UNC-Chapel Hill music professor Richard Luby died peacefully in his sleep on Tuesday. Luby was known among his colleagues and students as a charismatic teacher and a passionate musician. He joined UNC-Chapel Hill in 1979, when he was hired as a professor of violin and chamber music.
Craig Curtis, the program director at KPCC radio station in Los Angeles, was with WUNC around the time that Luby came to Chapel Hill. He remembers broadcasting and recording Luby's music often and says, "Despite Richard's interest in historical performance practice, he loved to listen to those over-the-top arch-romantic recordings of baroque repertoire. I remember playing the Beecham Hallelujah Chorus on WUNC one time, and we played the opening cymbal crash--a crash not in the original score--at least three times on the air, just because it was so much fun."

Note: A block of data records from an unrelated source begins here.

compound  symmetry  system  theory  remark  result
Co3AgCu3  P63mc  Mn substituting for Cu (site 1 of 3), 16.7% Mn  PBEsol+DMFT  -  largest lasting moment of a d shell in the paramagnet 1.673 μB; largest instantaneous moment of a d shell 2.590 μB
Sc2GaAl3N6  P3m1  neutral Sc vacancy (site 1 of 2), 48-atom cell  DFT-HSE06  doubtful: the moment doesn't fit the electron count, so bands are partly filled on this k-mesh  computed widest gap near the Fermi level 2.026 eV; computed gap between filled and empty levels 0.000 eV; net spin moment of the cell 2.5 μB; largest spin moment on one atom 0.268 μB
delta′-Ti2N  I4_1/amd  cadmium dopant on a titanium site (Cd_Ti), 1 out of 20  DFT-r2SCAN  -  density of states within about 0.4 eV of the Fermi level 0.506 states/eV per atom
Y2Pt4Al3Ge  P-4m2  neutral Y vacancy, 30-atom cell, from the pure elements  DFT-PBEsol  -  defect formation energy 4.1 eV
Ta2VTiHfC5  Pm  -  MACE-MPA-0 (machine-learned potential)  -  energy of formation -0.7 eV per atom
ordered GaSb0.875P0.125  P3m1  -  DFT-HSE06  -  energy of formation -0.2 eV per atom
Al7Rh2Ru5  P2/m  silver dopant on a ruthenium site (Ag_Ru) (site 2 of 3), 1 out of 10  DFT (LDA)  doubtful: it includes the strain energy of another functional's geometry  substitution energy 0.4 eV
SrBiO2Cl  P21/m  -  DFT-HSE06  -  shortest distance between two atoms 2.056 Å
HfLa2MgO6  -  (11-20) film, about 11 Å thick, with sulfur in place of the outermost oxygen  DFT-HSE06  -  computed smallest direct gap 4.229 eV
MgS  F-43m  neutral Mg vacancy, 54-atom cell, Mg-rich  vdW-DF-C09  doubtful: it includes the strain energy of another functional's geometry  defect formation energy 6.3 eV
W2Cr2CN3  P-6m2  Mo substituting for W, 12.5% Mo  DFT-HSE06  -  density of states within about 0.4 eV of the Fermi level 0.410 states/eV per atom
Bi2Zn2Ba(10-11)  P-3m1  7.2 Å slab  DFT-r2SCAN  -  surface energy 0.2 J/m²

Before coming to UNC-Chapel Hill, Luby studied at the Yale School of Music, the Juilliard School of Music, and the Curtis Institute of Music, as well as serving on faculties at the Eastman School of Music and the New England Conservatory. His expertise included Baroque and Classical music on historical instruments and modern violin, and he performed internationally as a member of the Orchestra of the Eighteenth Century of Amsterdam and also with orchestras in Spain, Mexico, Cuba, and the United States.
At the time of his death, Luby was 68 years old. A memorial gathering will take place on Friday, February 1 at 1 p.m. in Hill Hall Auditorium.